## ACTIVITY
Answer these from the article on OPERA's neutrinos below.
(a) In which country is the Gran Sasso tunnel?
(b) If OPERA's observed 60 ns delay were scaled up, by about how long should the neutrino pulse from supernova 1987A have led the light?
(c) Which systematic did the paper published on November 17th eliminate?

Approaching Lightspeed: New Tests On OPERA’s Superluminal Neutrinos

Title: Measurement of the neutrino velocity with the OPERA detector in the CNGS beam
Authors: The OPERA Collaboration

The OPERA experiment in the Gran Sasso tunnel in Italy recently shocked the physics world by announcing that they had clocked neutrinos violating that ultimate of speed limits – the speed of light.  Most scientists, upon hearing the news, rightly reacted with skepticism, and the results were closely examined to unearth any unaccounted-for sources of error that could have resulted in an incorrect measurement.   Astrophysicists were especially skeptical regarding the measurement, because in some sense we’ve already conducted this experiment. If OPERA’s observed 60 ns delay were scaled up, the neutrino pulse from supernova 1987A ought to have led the light from the supernova proper by almost four years, instead of being received at approximately the same time (in fact, the neutrino pulse was received slightly before the light was observed, but the neutrinos gained their lead during the explosion proper, as the shock had to propagate through the envelope while the neutrinos passed right through).  On November 17th, the OPERA collaboration responded by publishing a new paper to the arXiv that eliminated one of their systematics, the length of the neutrino pulses received from CERN.  The paper found that their data still show a significant superluminal signal.

## DATASET EXCERPT
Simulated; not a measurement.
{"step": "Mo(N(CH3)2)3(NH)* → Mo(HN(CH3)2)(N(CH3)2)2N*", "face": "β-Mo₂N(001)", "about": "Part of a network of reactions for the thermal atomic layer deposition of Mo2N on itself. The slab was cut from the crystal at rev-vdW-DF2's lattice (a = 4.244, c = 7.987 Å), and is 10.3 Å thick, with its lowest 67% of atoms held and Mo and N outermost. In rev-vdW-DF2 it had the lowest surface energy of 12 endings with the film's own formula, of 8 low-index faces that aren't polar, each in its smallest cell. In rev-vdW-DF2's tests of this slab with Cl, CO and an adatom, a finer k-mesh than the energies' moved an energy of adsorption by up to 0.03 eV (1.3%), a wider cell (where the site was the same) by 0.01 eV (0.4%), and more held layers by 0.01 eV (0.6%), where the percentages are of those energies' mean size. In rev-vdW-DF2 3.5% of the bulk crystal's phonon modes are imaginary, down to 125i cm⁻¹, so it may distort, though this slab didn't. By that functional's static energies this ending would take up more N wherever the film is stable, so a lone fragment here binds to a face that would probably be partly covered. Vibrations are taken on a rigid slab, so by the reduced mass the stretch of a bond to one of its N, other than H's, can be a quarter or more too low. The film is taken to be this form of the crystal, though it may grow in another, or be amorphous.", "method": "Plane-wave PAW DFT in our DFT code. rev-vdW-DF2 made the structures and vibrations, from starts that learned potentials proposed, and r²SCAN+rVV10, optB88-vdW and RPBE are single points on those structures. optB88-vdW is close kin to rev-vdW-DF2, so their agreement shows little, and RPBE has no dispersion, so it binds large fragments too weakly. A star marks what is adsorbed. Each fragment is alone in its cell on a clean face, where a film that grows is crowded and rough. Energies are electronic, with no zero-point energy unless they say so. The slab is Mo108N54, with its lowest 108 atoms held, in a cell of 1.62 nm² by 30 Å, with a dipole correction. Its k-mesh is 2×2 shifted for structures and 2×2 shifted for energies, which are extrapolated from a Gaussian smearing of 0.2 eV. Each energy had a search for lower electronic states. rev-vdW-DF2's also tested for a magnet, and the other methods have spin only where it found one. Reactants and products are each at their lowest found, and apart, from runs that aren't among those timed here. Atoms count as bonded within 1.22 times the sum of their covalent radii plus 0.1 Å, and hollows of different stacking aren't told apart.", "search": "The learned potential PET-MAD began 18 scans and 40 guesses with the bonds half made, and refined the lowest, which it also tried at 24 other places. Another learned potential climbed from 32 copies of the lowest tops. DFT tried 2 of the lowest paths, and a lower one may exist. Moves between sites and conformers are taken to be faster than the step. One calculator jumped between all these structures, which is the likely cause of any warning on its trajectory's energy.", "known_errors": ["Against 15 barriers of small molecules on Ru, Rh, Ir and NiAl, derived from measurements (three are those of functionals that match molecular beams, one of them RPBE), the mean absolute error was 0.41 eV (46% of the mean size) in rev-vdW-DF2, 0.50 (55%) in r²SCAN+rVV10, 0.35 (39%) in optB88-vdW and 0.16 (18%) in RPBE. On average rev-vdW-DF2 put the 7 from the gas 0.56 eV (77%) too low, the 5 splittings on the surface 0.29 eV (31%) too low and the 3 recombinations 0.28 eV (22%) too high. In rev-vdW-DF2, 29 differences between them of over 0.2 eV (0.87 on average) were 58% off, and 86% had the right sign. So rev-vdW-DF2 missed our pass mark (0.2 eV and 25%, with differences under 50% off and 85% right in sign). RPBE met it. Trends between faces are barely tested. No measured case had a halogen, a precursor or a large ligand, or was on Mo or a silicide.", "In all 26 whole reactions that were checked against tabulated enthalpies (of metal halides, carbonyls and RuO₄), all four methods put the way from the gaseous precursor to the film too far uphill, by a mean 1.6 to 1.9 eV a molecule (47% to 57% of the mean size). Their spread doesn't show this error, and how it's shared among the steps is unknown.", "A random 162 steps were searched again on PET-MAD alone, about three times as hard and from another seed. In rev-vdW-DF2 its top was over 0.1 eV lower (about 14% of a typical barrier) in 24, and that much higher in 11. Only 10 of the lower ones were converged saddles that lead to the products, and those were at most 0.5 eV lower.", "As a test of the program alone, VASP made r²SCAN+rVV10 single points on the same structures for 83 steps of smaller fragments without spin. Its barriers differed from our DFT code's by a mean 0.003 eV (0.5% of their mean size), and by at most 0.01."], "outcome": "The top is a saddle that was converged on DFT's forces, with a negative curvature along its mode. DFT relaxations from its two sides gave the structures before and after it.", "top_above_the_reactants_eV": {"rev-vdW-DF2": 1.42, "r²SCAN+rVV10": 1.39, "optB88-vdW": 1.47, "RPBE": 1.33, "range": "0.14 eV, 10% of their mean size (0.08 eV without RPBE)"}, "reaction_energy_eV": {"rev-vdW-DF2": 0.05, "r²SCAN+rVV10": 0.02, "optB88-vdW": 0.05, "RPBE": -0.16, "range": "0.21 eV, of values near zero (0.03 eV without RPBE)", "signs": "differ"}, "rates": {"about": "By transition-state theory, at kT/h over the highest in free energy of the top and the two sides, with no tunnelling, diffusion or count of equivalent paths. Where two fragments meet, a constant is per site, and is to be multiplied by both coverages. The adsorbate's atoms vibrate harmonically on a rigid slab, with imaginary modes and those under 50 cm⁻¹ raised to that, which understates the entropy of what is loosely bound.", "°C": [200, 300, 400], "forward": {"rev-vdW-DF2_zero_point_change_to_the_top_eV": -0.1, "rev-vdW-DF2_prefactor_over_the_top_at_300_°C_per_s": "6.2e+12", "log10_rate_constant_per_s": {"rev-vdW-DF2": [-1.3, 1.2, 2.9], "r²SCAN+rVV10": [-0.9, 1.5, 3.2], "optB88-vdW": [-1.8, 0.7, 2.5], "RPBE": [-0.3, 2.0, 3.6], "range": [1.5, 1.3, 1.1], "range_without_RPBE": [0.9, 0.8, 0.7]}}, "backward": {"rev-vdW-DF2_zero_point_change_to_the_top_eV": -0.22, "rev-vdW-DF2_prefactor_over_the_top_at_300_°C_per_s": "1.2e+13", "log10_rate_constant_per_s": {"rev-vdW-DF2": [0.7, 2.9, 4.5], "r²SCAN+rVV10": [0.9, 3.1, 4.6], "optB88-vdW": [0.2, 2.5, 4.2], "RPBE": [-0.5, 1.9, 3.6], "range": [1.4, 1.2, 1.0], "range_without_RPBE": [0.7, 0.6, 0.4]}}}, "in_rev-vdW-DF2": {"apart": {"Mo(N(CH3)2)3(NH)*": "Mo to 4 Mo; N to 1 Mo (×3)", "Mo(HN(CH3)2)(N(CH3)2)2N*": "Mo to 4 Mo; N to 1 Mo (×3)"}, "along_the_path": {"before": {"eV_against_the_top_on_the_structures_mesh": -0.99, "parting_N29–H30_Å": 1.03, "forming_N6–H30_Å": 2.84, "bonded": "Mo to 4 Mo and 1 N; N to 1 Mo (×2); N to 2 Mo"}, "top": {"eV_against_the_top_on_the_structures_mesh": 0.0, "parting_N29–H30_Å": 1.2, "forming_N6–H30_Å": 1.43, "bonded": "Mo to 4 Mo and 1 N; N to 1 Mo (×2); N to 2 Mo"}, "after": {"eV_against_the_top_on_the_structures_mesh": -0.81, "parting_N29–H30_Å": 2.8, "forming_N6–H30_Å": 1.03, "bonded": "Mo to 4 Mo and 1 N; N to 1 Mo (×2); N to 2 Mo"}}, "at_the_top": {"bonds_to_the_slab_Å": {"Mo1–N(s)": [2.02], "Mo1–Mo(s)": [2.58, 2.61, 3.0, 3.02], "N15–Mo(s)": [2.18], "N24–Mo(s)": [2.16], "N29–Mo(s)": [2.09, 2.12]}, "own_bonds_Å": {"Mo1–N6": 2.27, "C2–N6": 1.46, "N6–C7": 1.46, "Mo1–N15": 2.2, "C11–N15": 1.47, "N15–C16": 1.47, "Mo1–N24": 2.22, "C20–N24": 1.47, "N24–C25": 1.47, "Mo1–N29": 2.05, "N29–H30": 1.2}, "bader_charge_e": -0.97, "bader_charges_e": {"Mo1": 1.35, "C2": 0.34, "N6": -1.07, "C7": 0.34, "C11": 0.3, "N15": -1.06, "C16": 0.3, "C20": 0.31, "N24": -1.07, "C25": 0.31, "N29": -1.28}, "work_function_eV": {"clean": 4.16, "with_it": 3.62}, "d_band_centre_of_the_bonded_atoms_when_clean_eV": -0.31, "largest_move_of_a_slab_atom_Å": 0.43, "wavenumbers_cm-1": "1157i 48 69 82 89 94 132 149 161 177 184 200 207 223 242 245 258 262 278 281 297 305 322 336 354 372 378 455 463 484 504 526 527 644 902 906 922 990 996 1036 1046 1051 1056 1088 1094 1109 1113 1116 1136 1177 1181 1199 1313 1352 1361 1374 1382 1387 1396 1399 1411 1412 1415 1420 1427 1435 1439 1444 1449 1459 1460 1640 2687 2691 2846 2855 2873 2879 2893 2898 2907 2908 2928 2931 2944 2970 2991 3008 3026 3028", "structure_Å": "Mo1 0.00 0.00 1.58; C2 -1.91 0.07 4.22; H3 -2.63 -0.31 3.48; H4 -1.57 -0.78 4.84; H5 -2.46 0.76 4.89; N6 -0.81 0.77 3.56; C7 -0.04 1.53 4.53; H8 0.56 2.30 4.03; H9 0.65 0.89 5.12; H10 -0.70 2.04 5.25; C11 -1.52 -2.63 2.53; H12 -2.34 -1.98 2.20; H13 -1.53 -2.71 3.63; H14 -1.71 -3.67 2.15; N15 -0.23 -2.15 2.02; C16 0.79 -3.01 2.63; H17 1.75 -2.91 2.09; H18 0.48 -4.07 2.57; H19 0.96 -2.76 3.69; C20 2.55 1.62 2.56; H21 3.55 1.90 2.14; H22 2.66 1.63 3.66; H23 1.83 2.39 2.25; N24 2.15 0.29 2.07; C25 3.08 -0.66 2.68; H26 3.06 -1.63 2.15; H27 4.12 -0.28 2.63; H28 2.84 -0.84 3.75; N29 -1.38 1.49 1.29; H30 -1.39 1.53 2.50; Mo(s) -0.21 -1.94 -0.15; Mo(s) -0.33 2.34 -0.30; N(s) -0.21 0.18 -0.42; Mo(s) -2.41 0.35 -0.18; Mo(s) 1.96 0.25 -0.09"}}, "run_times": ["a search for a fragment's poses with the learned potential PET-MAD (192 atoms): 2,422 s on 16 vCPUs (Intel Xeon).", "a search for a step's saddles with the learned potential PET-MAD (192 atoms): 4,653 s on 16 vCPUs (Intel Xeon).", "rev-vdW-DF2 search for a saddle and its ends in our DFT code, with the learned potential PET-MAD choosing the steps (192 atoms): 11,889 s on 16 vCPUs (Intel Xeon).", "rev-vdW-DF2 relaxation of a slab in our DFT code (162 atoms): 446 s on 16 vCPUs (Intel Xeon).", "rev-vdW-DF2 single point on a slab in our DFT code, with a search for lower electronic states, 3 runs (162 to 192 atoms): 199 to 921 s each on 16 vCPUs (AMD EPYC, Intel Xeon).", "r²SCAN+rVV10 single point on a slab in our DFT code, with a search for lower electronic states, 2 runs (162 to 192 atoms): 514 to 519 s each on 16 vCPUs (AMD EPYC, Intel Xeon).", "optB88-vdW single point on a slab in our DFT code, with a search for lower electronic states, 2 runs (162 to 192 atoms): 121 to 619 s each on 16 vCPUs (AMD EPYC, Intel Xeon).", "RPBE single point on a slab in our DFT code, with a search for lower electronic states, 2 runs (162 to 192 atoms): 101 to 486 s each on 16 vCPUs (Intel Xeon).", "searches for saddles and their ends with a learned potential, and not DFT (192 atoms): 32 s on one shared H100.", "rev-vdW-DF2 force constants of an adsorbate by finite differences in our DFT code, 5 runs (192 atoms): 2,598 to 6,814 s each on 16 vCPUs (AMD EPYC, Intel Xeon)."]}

## WRITTEN ANSWER
(a) The Gran Sasso tunnel is in Italy.
(b) The neutrino pulse should have led the light by almost four years.
(c) It eliminated the length of the neutrino pulses received from CERN.